‘International leadership:’ MPs chart new course by bringing Yazidi genocide survivors to Canada
2016/11/16 Leave a comment
Not to be underestimated:
With less than four months to move as many several thousand Yazidis to Canada from conflict zones and refugee camps, MPs will learn from officials this week about the complex security and operational hurdles ahead.
Last month, the House of Commons unanimously adopted a Conservative motion to provide assistance and asylum to survivors of ISIS genocide, mainly from within the Yazidi ethnic minority group. Now, the government must develop a quick action plan that steps outside the traditional United Nations process.

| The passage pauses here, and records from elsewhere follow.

Compound	Symmetry	System	Theory	Remark	Result
tetragonal Sc3ZrCu2	P4/mmm, No. 123	-2.4% biaxial strain in the (001) plane	GGA-PBEsol	-	lowest optical phonon at the zone centre (negative if imaginary) 93.51 cm⁻¹
cubic InPdF3	Pm-3m, No. 221	-	HSE	-	highest zone-centre vibration of the computed cell 419.5 cm⁻¹
ZrSi2N4	R3m	-	mBJ	-	computed smallest direct gap 2.911 eV
MgAuGaSe3	Cm	-	HSE	-	computed smallest direct gap 0.763 eV
monoclinic BaSrHf3S8	Cm, No. 8	-	GGA-PBEsol	-	transverse speed of sound in a polycrystal 1.870 km/s; elastic Debye temperature 212.6 K
rhombohedral In3Al2P3As2	R3m, No. 160	-	HISS	doubtful	electron effective mass 0.34 electron masses
tetragonal Li2Pd3Zn	P4/mmm, No. 123	-	MACE-MPA-0 (machine-learned potential)	without LO-TO splitting	highest zone-center phonon 386 cm⁻¹
hexagonal LiSr2CuAs2	P-6m2, No. 187	-	GGA-PBEsol	doubtful: two programs disagree under PBEsol	mean lattice thermal conductivity at 300 K 3.614 W/(m K); lattice thermal conductivity across the c axis at 300 K 3.967 W/(m K); lattice thermal conductivity along the c axis at 300 K 2.910 W/(m K); mean lattice thermal conductivity at 300 K with a single isotope of each element 3.655 W/(m K)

The Yazidi genocide survivors are currently trapped in high-conflict areas in Northern Iraq or waiting in refugee camps in Syria, Greece and Turkey.
On Thursday, MPs on the citizenship and immigration committee will hear about the biggest challenges, first from Canadian officials who were dispatched to northern Iraq on a fact-finding mission, then from German officials about their own experience helping to rescue Yazidi refugees.
Liberal MP and committee chair Borys Wrzesnewskyj said Canada could chart a new process for the world by helping the most vulnerable victims of atrocities outside the UN regime.
Calling this a “new reality,” he said Canada must not wring its hands in the face of horrors, but rather adapt and act with moral authority.
“There’s clearly a lack in the established frameworks, and perhaps this is a role Canada can take on internationally and lead in,” Wrzesnewskyj told CBC News. “The fact we’re taking in a number of genocide survivors — women and girls who have gone through unimaginable horrors — we’re taking international leadership by doing this.”
Despite the tremendous challenges, he hopes the committee can provide parliamentary oversight to Canada’s process, and even provide a template for other countries to follow.
“There is almost a personal element to this, and we want to make sure we do this in a way that Canadians can point to with pride and say, ‘We made a difference for these genocide survivors,'” he said.
Yazidis are one of the oldest religious and ethnic minorities in the world with a 6,000-year-old culture, based mainly in northern Iraq.